QUESTIONS AND ANSWERS



Dry versus wet critical speed and WR^2

Q
- Occasionally I would come across the term “dry critical speed” and “wet critical
speed”, or “dry WR^2” or “wet WR^2”. What do the words “dry” and “wet” refer to?

A - In the technical terms mentioned, “dry” refers to a dry rotor, meaning the rotor
is not submerged in the pumped liquid and the liquid’s effect is excluded in the
data, or analysis. “Wet” refers to a submerged rotor, meaning the liquid’s effect is
taken into consideration. The “wet” data are the data that matter most. The “dry”
data are typically used for comparison only, and are less important.

In some cases, a number of “dry” and “wet” analyses are done on simple rotor
systems to come up with empirical ratio between “wet” and “dry”. Then, in a
complex rotor system where a “wet” analysis maybe impractical” to do, a “dry”
analysis is done instead and the empirical factor is applied to estimate the “wet”
value.

This is particularly handy in estimating “wet WR^2”. It is relatively easy to calculate
“dry WR^2” and by applying an empirical factor the “wet WR^2” is easily estimated
without going through some tedious calculations.


Bearing lubrication tests

Q
- There are many ways of lubricating non-friction (ball) bearings – by oil ring,
mist oil, or purge oil method. Are there available data from actual tests that show
which method is most effective in keeping the lubricating oil temperature low?

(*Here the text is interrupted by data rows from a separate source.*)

Calculated properties

compound & space group & functional & nearest neighbours (La–In) [Å] & nearest neighbours (Ca–La) [Å] \\
\hline
In5La6Ca & Immm & DFT (r2SCAN) & 3.33 & 3.56 \\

Calculated properties

According to r2SCAN, F at the Σ3 symmetric tilt boundary with (112) boundary plane and [1-10] tilt axis in fcc Rh (substitutional at a Rh site 0.4 Å from the GB plane, one solute per 0.71 nm²) (remark: this method missed its lab check) has an impurity segregation energy with respect to the substitutional position in bulk Rh (negative = attractive) of -0.87 eV.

Calculated properties

At the PET-MAD-S 1.6 (machine-learned potential) level, Al6P5As (space group P3m1) shows a bulk elastic modulus of 78 GPa.
According to GGA-PBEsol, Cu2Pt (space group Fm-3m, cubic) (at the lattice parameters of PtAl2) has a bulk elastic modulus of 87 GPa.
At the DFT-LDA level, LiInO (space group P4/mmm, tetragonal) shows a bulk elastic modulus of 88 GPa.
According to GGA-PBE, InN has a bulk elastic modulus of 124 GPa. Measurements on InN (P63mc) find a bulk modulus of 126 GPa (wurtzite).
According to PET-MAD-S 1.6+D3(BJ) (machine-learned potential), VAgO3 (space group Fd-3m, cubic) (at the lattice parameters of AgSbO3) has a bulk elastic modulus of 94 GPa.
At the PET-OMat-S (machine-learned potential) level, CoPd2Si6 (space group I4/mmm) shows a bulk elastic modulus of 129 GPa.
At the PET-MAD-S 1.6 (machine-learned potential) level, Al2Sn (space group Immm, orthorhombic) shows a bulk elastic modulus of 63 GPa.
At the PET-OMAD-S (machine-learned potential) level, MgCuS2 (space group C2/m, monoclinic) shows a bulk elastic modulus of 63 GPa.
According to AM05, monoclinic NaOH has a bulk elastic modulus of 23 GPa.
According to MACE-MPA-0 (machine-learned potential), AlMgTi6C2 (space group P4/mmm, tetragonal) has a bulk elastic modulus of 132 GPa.
According to PET-OMat-S (machine-learned potential), Ag2CuSn (space group P3m1) has a bulk elastic modulus of 75 GPa.
At the MACE-MPA-0 (machine-learned potential) level, CdBa2O3 (space group C2/c, monoclinic) shows a bulk elastic modulus of 54 GPa.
compound, space group, case, experimental value, method, result
BiSnSbTe₄, -, atomically thin sheet, -, rev-vdW-DF2, cell length a 4.375 Å; average nearest-neighbour interatomic distance 3.092 Å; vertical distance between the top and bottom atoms 11.24 Å
SbGaSe₂Te, -, "atomically thin sheet, parallel bilayer, Se-on-Te stacking", -, PBE+D3(BJ), cell length a 3.918 Å; average nearest-neighbour interatomic distance 2.762 Å; vertical distance between the top and bottom atoms 16.83 Å; center-to-center interlayer distance 10.19 Å
WSeTe, -, "atomically thin sheet, bilayer, 180° twist, Se on top of Te", -, rev-vdW-DF2, cell length a 3.415 Å; average nearest-neighbour interatomic distance 2.615 Å; vertical distance between the top and bottom atoms 10.95 Å; center-to-center interlayer distance 7.436 Å
AlCuPt₂, P4/mmm, -, -, DFT (LDA), cell length a 3.911 Å; unit cell dimension c 3.470 Å; density 15.04 g/cm³; average nearest-neighbour interatomic distance 2.614 Å; mean Pt–neighbor distance (12 nearest neighbors) 2.665 Å
4H-ZnS, -, -, "a = 3.814, c = 12.46 Å (4H); ZnS (phase not stated): density = 4.09 g/cm³ (298 K, CVD)", DFT-PBE, cell length a 3.848 Å; unit cell dimension c 12.60 Å; density 4.006 g/cm³; average nearest-neighbour interatomic distance 2.358 Å; mean S–neighbor distance (4 nearest neighbors) 2.358 Å
SnSi₂Ge₃, Imm2, -, -, DFT-PBEsol, cell length a 4.046 Å; lattice parameter b 12.14 Å; unit cell dimension c 5.743 Å; density 4.624 g/cm³; average nearest-neighbour interatomic distance 2.436 Å; mean Sn–neighbor distance (4 nearest neighbors) 2.617 Å
Cd2Zn2SeTe3, Pmm2, -, -, DFT-PBE, cell length a 4.449 Å; lattice parameter b 8.858 Å; unit cell dimension c 6.319 Å; density 5.449 g/cm³; average nearest-neighbour interatomic distance 2.650 Å; mean Zn–neighbor distance (4 nearest neighbors) 2.652 Å
InS, -, "atomically thin sheet, bilayer, one layer rotated by 180°, S directly above S", -, PBE+D3(BJ), cell length a 3.868 Å; average nearest-neighbour interatomic distance 2.534 Å; vertical distance between the top and bottom atoms 13.99 Å; center-to-center interlayer distance 8.796 Å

A - We have several bearing temperature tests that show the relative oil and
bearing housing temperature rise, over a period of time, based on oil ring, mist
oil, and purge oil lubricating systems. The comparative test results are available
only by request.



How to make head rise to shut-off steeper

Q
- We sold two multistage pumps for boiler feed application where the contract
specifies their head rise to shut-off to be a minimum of 15% from the rated flow.
Based on historical test records the pumps will barely make the 15% head rise.
Now we are concerned that with small variance in performance the pumps may
fall short of the 15% rise during the witness test. Is there anything we can do to the
impellers to increase their head rise to shut-off to ensure our compliance with the
contract?

A - There is an effective way of machining the impellers to increase their head rise
and make the performance curve steeper. This method is repeatedly proven
effective in several tests in both single and multistage pumps. For a description of
the impeller machining method, contact CPO.



Pump efficiency

Q
- Is the shape of the pump volute throat area opening affects the pump
efficiency?

A - Yes, studies have shown the shape of the volute throat area opening and, by
extension, of the volute crossover has an effect in pump efficiency. This explains
why some shapes are more commonly used than others by pump designers.
This is one weakness of many performance prediction softwares - they do not
factor in the effect of the volute shape and its diffusion angle or area ratio.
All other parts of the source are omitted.